The first home in Forreston was a disaster--an old 19th century farm house with a cold water hand pump in the kitchen and an outdoor toilet. Mother rose to the challenge, remodeling the kitchen and installing a bathroom using one of the smaller bedrooms. When it was livable, dad bought a very nice brick home a few blocks away. It was well designed with beautiful woodwork and amazing closets (each closet had a closet), but the kitchen sink with a sloping drain board hung on the wall. Even a skirt to disguise it didn't help and the ice box (no refrigerator) was on the back porch. Mother went to work and built a standard sized sink cabinet and bought a refrigerator, and then built an eating nook with a wrap around bench which was all the rage then. But the bold colors of the late 1940s were her undoing. I think she clipped too many articles from Better Homes and Gardens, because she painted the linoleum deep maroon, and speckled it (sort of like the 90s craze for faux painting) by dipping a crumpled newspaper in white paint and patting it on the maroon floor. It looked like a frisky puppy ran through spilled paint and dashed through the kitchen.

In 1951 Dad bought several different houses in Mt. Morris, the first two being too small for a family of six, so he traded the second for our wonderful home at 4 South Hannah in March, again with an awkward, dated kitchen. I've used this photo before, but it's all I have to show the features--the old turn of the century wall cabinets to the ceiling with work space about 12" deep, radiator for heat over which Mother had built a shelf, a very tall window, and a wood table heavy with paint. What you don't see is the sink behind me hanging on the wall next to a bathroom door. The bathroom had been installed in what was probably the "carriage porch," and had four doors and a washer and dryer--a door to the backyard and the kitchen plus two other doors to the basement and the music room/dad's office. In front of me in this photo was a door and a window to an enclosed back porch which had cabinets for storage. Mother remodeled this kitchen in late 1955 and again we had a table with a built in bench (they really aren't very convenient, but were very popular then). She only enjoyed it three years.


Their final house in Mt. Morris at 315 East Lincoln Street was probably less than ten years old when they bought it in 1958, and although not dated, the kitchen was awkward and tiny. Out came Mother's box of magazine clippings and down came some walls. She hired a carpenter who built her dream design--a wonderful plan that lasted her over thirty years, and cost at least half the value of the house (which is probably why dad didn't sell it).

In the 1960s she began remodeling her parents' home place as a retreat center, a huge house between Franklin Grove and Ashton. She had tongue and groove cabinetry installed to match some of the original from 1908, and removed the cook stove to install a washer and dryer enclosed behind doors. It was a wonderful, bright and airy gathering spot.
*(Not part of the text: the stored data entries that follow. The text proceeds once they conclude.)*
Values estimated by a neural network

With ML-r2SCAN+rVV10 with HSE06 band edges, we obtain for I4/mcm Ta2B(001) on P63/mmc CaIn2P2(0001) (remark: this method failed a lab check) an electron barrier of 1.10 eV.
With ML-r2SCAN+rVV10 with HSE06 band edges, we obtain for an YB4 (100) [P4/mbm]/Al4CO4 (010) [Cmc21] Schottky contact (remark: this method failed a lab check) an electron barrier of 1.51 eV.
With ML-r2SCAN+rVV10 with HSE06 band edges, we obtain for a NiMnSb (110) [F-43m]/HgCdO2 (11-1) [C2/m] Schottky contact (remark: this method failed a lab check) an electron barrier of 0.03 eV.
Calculations on Pm-3m ThRh3(100) on P4/nmm BaZrN2(001) with ML-r2SCAN+rVV10 with HSE06 band edges (remark: this method failed a lab check) yield an electron barrier of 0.50 eV.
Calculations on a PrCd (100) [Pm-3m]/FeP2 (010) [Pnnm] Schottky contact with ML-r2SCAN+rVV10 with HSE06 band edges (remark: this method failed a lab check; 4f levels left out) yield an electron barrier of 0.43 eV.
With ML-r2SCAN+rVV10 with HSE06 band edges, we obtain for a Ta3Al2C (100) [P4132]/MgO (100) [Fm-3m] Schottky contact (remark: this method failed a lab check) an electron barrier of 2.38 eV.
Calculations on a TiSi2 (021) [Cmcm]/RbSmO2 (0001) [R-3m] Schottky contact with ML-r2SCAN+rVV10 with HSE06 band edges (remark: this method failed a lab check; 4f levels left out) yield an electron barrier of 4.20 eV.
With ML-r2SCAN+rVV10 with HSE06 band edges, we obtain for a CoSi (100) [P213]/AlSb (100) [F-43m] Schottky contact (remark: this method failed a lab check) an electron barrier of 1.13 eV.
With ML-r2SCAN+rVV10 with HSE06 band edges, we obtain for a Pd (110) [Fm-3m]/ErNiSb (110) [F-43m] Schottky contact (remark: this method failed a lab check; 4f levels left out) an electron barrier of 0.28 eV.
With ML-r2SCAN+rVV10 with HSE06 band edges, we obtain for a NiSi2 (110) [Fm-3m]/Cu2CdGeS4 (010) [Pmn21] Schottky contact (remark: this method failed a lab check) an electron barrier of 0.55 eV.
With ML-r2SCAN+rVV10 with HSE06 band edges, we obtain for Fm-3m Ag(100) on P212121 As2O5(101) (remark: this method failed a lab check) an electron barrier of 0.56 eV.
Calculations on P63/mmc Mg(0001) on P21/c BaO2H2(001) with ML-r2SCAN+rVV10 with HSE06 band edges (remark: this method failed a lab check) yield an electron barrier of 2.26 eV.
Calculations on a TaC (100) [Fm-3m]/InGaN2 (010) [Pmc21] [wurtzite (10-10)] Schottky contact, lattice match 2 with ML-r2SCAN+rVV10 with HSE06 band edges (remark: this method failed a lab check) yield an electron barrier of -0.01 eV.
With ML-r2SCAN+rVV10 with HSE06 band edges, we obtain for a LaRh (010) [Cmcm]/ScAlN2 (110) [Pmc21] [wurtzite (10-10)] Schottky contact (remark: this method failed a lab check) an electron barrier of 1.72 eV.
Calculations on R-3m Bi(01-12) on P3m1 CuScS2(11-20) with ML-r2SCAN+rVV10 with HSE06 band edges (remark: this method failed a lab check) yield an electron barrier of 0.91 eV.
With ML-r2SCAN+rVV10 with HSE06 band edges, we obtain for a TaC (100) [Fm-3m]/Sn2S3 (001) [Pnma] Schottky contact (remark: this method failed a lab check) an electron barrier of 0.29 eV.
Calculations on Fm-3m Ag(111) on Cmcm AgCuS(010) with ML-r2SCAN+rVV10 with HSE06 band edges (remark: this method failed a lab check) yield an electron barrier of 0.54 eV.
With ML-r2SCAN+rVV10 with HSE06 band edges, we obtain for I4/mmm SrGa4(101) on P63mc AlN(11-20) (remark: this method failed a lab check) an electron barrier of 2.55 eV.
With ML-r2SCAN+rVV10 with HSE06 band edges, we obtain for Fm-3m Ca(100) on P41212 SiO2(101) (remark: this method failed a lab check) an electron barrier of 1.51 eV.
Calculations on a Na (110) [Im-3m]/CaO (100) [Fm-3m] Schottky contact with ML-r2SCAN+rVV10 with HSE06 band edges (remark: this method failed a lab check) yield an electron barrier of 1.69 eV.
With ML-r2SCAN+rVV10 with HSE06 band edges, we obtain for a WN (0001) [P-6m2]/SrCN2 (01-12) [R-3m] Schottky contact (remark: this method failed a lab check) an electron barrier of 1.57 eV.
With ML-r2SCAN+rVV10 with HSE06 band edges, we obtain for a W (111) [Im-3m]/BiInO3 (110) [Pna21] Schottky contact (remark: this method failed a lab check) an electron barrier of 1.57 eV.
Calculations on a Pm (0001) [P63/mmc]/Sr3P4 (010) [Fdd2] Schottky contact with ML-r2SCAN+rVV10 with HSE06 band edges (remark: this method failed a lab check; 4f levels left out) yield an electron barrier of 0.28 eV.
With ML-r2SCAN+rVV10 with HSE06 band edges, we obtain for a VB (010) [Cmcm]/SrMoO4 (001) [I41/a] Schottky contact (remark: this method failed a lab check) an electron barrier of 0.62 eV.
Calculations on a TaP (001) [I41md]/CdS (100) [F-43m] Schottky contact with ML-r2SCAN+rVV10 with HSE06 band edges (remark: this method failed a lab check) yield an electron barrier of 0.55 eV.
With ML-r2SCAN+rVV10 with HSE06 band edges, we obtain for Pm-3m TmMg(110) on F-43m InAs(110) (remark: this method failed a lab check; 4f levels left out) an electron barrier of -0.49 eV.
With ML-r2SCAN+rVV10 with HSE06 band edges, we obtain for a NiSi (111) [Pnma]/RbTbSe2 (10-14) [R-3m] Schottky contact (remark: this method failed a lab check; 4f levels left out) an electron barrier of 0.98 eV.
With ML-r2SCAN+rVV10 with HSE06 band edges, we obtain for a TbAs (100) [Fm-3m]/CuI (111)A [F-43m] Schottky contact, lattice match 2 (remark: this method failed a lab check; 4f levels left out) an electron barrier of 1.61 eV.
Calculations on a TbMg (111) [Pm-3m]/Cu2HgGeS4 (103) [I-42m] Schottky contact, lattice match 2 with ML-r2SCAN+rVV10 with HSE06 band edges (remark: this method failed a lab check; 4f levels left out) yield an electron barrier of 0.26 eV.
With ML-r2SCAN+rVV10 with HSE06 band edges, we obtain for Im-3m Mo(111) on P21/m V2O5(001) (remark: this method failed a lab check) an electron barrier of 0.24 eV.
With ML-r2SCAN+rVV10 with HSE06 band edges, we obtain for a Ta4AlC3 (0001) [P63/mmc]/Hf2N2S (0001) [P-3m1] Schottky contact (remark: this method failed a lab check) an electron barrier of -0.16 eV.
Calculations on C2/m Ni3Sn4(001) on R3m Sb2TeSe2(0001) with ML-r2SCAN+rVV10 with HSE06 band edges (remark: this method failed a lab check) yield an electron barrier of -0.18 eV.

# Surrogate-model predictions for materials that may not exist (not calculations)

ML-r²SCAN run on Au3Ni in P4/mmm finished: mass density = 17 g cm⁻³
ML-LDA run on Al2AgCr in P42/mcm finished: mass density = 6.3 g cm⁻³
ML-r²SCAN run on spinel Co2MgO4 finished: mass density = 5.1 g cm⁻³
ML-r²SCAN+U run on VAgF5 in C2/c finished: mass density = 4.0 g cm⁻³
ML-r²SCANh run on Ba8Sr8GeTi15O48 in I4mm finished: mass density = 5.6 g cm⁻³
ML-r²SCAN run on WSnCuMg3 in Cmcm finished: mass density = 6.5 g cm⁻³
ML-r²SCAN run on Ag3SrAs2 in C2/m finished: mass density = 7.2 g cm⁻³
ML-r²SCAN run on TiFe6Si5 in C2/m finished: mass density = 6.8 g cm⁻³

{"compound": "monolayer GaS on Zn(0001)", "method": "ML-r2SCAN+rVV10", "unrelaxed work of separation W_sep [J m-2]": 0.3}
{"compound": "Bi2Se3 monolayer on an IrO2(110) electrode", "method": "ML-r2SCAN+rVV10", "unrelaxed work of separation W_sep [J m-2]": 1.1}
{"compound": "PtTe2 monolayer on a Ni(100) electrode", "method": "ML-r2SCAN+rVV10", "unrelaxed work of separation W_sep [J m-2]": 1.9}
{"compound": "ZrNCl monolayer on a PdBi2 electrode", "method": "ML-r2SCAN+rVV10", "unrelaxed work of separation W_sep [J m-2]": 0.3}
{"compound": "MoSe2 monolayer on a VSe2 electrode", "method": "ML-r2SCAN+rVV10", "unrelaxed work of separation W_sep [J m-2]": 0.3}
{"compound": "WS2 monolayer on a Hf(0001) electrode", "method": "ML-r2SCAN+rVV10", "unrelaxed work of separation W_sep [J m-2]": 2.6}
{"compound": "HfS2 monolayer on a Re(10-10) electrode", "method": "ML-r2SCAN+rVV10", "unrelaxed work of separation W_sep [J m-2]": 2.2}
{"compound": "monolayer GeSe on Ni(100)", "method": "ML-r2SCAN+rVV10", "unrelaxed work of separation W_sep [J m-2]": 3.5}
{"compound": "WSi2N4 monolayer on a TiC(100) electrode", "method": "ML-r2SCAN+rVV10", "unrelaxed work of separation W_sep [J m-2]": 0.4}
{"compound": "BiOI monolayer on a Ti2CCl2 electrode", "method": "ML-r2SCAN+rVV10", "unrelaxed work of separation W_sep [J m-2]": 0.2}
{"compound": "monolayer BiOBr on Bi(0001)", "method": "ML-r2SCAN+rVV10", "unrelaxed work of separation W_sep [J m-2]": 0.3}
{"compound": "monolayer ZrNCl on VN(100)", "method": "ML-r2SCAN+rVV10", "unrelaxed work of separation W_sep [J m-2]": 0.5}
{"compound": "monolayer InSe on Zn(0001)", "method": "ML-r2SCAN+rVV10", "unrelaxed work of separation W_sep [J m-2]": 0.3}
{"compound": "BiOBr monolayer on a Bi(01-12) electrode", "method": "ML-r2SCAN+rVV10", "unrelaxed work of separation W_sep [J m-2]": 0.3}
{"compound": "BiOCl monolayer on a Cd(0001) electrode", "method": "ML-r2SCAN+rVV10", "unrelaxed work of separation W_sep [J m-2]": 0.3}
{"compound": "monolayer arsenene on Td-WTe2", "method": "ML-r2SCAN+rVV10", "unrelaxed work of separation W_sep [J m-2]": 0.3}
{"compound": "GaSe monolayer on a ZrSiTe electrode", "method": "ML-r2SCAN+rVV10", "unrelaxed work of separation W_sep [J m-2]": 0.2}
{"compound": "Bi2Te3 monolayer on a Rh(111) electrode", "method": "ML-r2SCAN+rVV10", "unrelaxed work of separation W_sep [J m-2]": 1.9}
{"compound": "SnSe2 monolayer on a TaN(100) electrode", "method": "ML-r2SCAN+rVV10", "unrelaxed work of separation W_sep [J m-2]": 3.6}
{"compound": "α-In2Se3 monolayer (octahedral In down) on an Al(110) electrode", "method": "ML-r2SCAN+rVV10", "unrelaxed work of separation W_sep [J m-2]": 1.7}
{"compound": "SnO monolayer on a Pd(100) electrode", "method": "ML-r2SCAN+rVV10", "unrelaxed work of separation W_sep [J m-2]": 2.5}
{"compound": "PtS2 monolayer on a Nb2CS2 electrode", "method": "ML-r2SCAN+rVV10", "unrelaxed work of separation W_sep [J m-2]": 0.3}
{"compound": "WSSe monolayer (S side down) on a VN(100) electrode", "method": "ML-r2SCAN+rVV10", "unrelaxed work of separation W_sep [J m-2]": 0.6}
{"compound": "α-In2Se3 monolayer (octahedral In down) on a TiC(100) electrode", "method": "ML-r2SCAN+rVV10", "unrelaxed work of separation W_sep [J m-2]": 0.6}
Estimates, from a fitted model

For each compound: ML-estimated band gap [eV]; ML-estimated Debye characteristic temperature [K]
InP0.96As0.04: 1.32, 301
Hg<sub>3</sub>PSe<sub>4</sub>Cl: 2.29, 141
Cs<sub>2</sub>CaAl<sub>2</sub>TeSe<sub>4</sub>: 2.90, 162
Sn<sub>4</sub>S<sub>3</sub>: 0.95, 214
Cd0.8Mg0.2Se: 2.16, 188
Rb<sub>0.03</sub>Cs<sub>0.97</sub>Si<sub>2</sub>BO<sub>6</sub>: 7.28, 494
CsNaH4C4O5: 4.01, 280
S<sub>0.92</sub>Se<sub>0.08</sub>N: 3.03, 201
Rb<sub>2</sub>TiAg<sub>2</sub>Se<sub>4</sub>: 1.90, 168
RbGaSe<sub>2</sub>: 2.71, 174
Na<sub>2</sub>AgPS<sub>4</sub>: 2.96, 237
Cs<sub>2</sub>NaFeBr<sub>6</sub>: 1.75, 144
Cs<sub>3</sub>EuBr<sub>6</sub>: 2.58, 106
Mn<sub>3</sub>Te<sub>2</sub>MoO<sub>10</sub>: 2.98, 319
Li<sub>1.98</sub>Gd<sub>0.02</sub>In<sub>2</sub>GeS<sub>6</sub>: 3.42, 267
Cs<sub>2</sub>AgBi<sub>0.3</sub>Sb<sub>0.7</sub>Cl<sub>6</sub>: 2.67, 164
Cs3TlHg6As2Br12: 2.41, 109
KMg2As0.15P2.85O10: 7.09, 546
BaMgSnS<sub>4</sub>: 2.82, 238
RbTaS3: 1.05, 195
KYTi<sub>2</sub>O<sub>6</sub>: 3.31, 593
Cs3Ag9(PS4)4: 2.72, 187
AgNd2OsO6: 1.09, 326
NaSmSe<sub>1.8</sub>O<sub>0.2</sub>: 2.73, 242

Mom had one last kitchen to tackle before her final reveal. When she and dad moved into their retirement home in Pinecrest Apartments in 1997 their unit was quite new, but not convenient for a short, 80-something woman with a few opinions about kitchens. She hired a carpenter to build in sliding and roll out shelves in all the kitchen cabinets for easy access. She didn't do much cooking during her final years, but she was quite proud of her efforts and when her daughters and grand daughters visited, we appreciated again her knack for handling bad kitchens.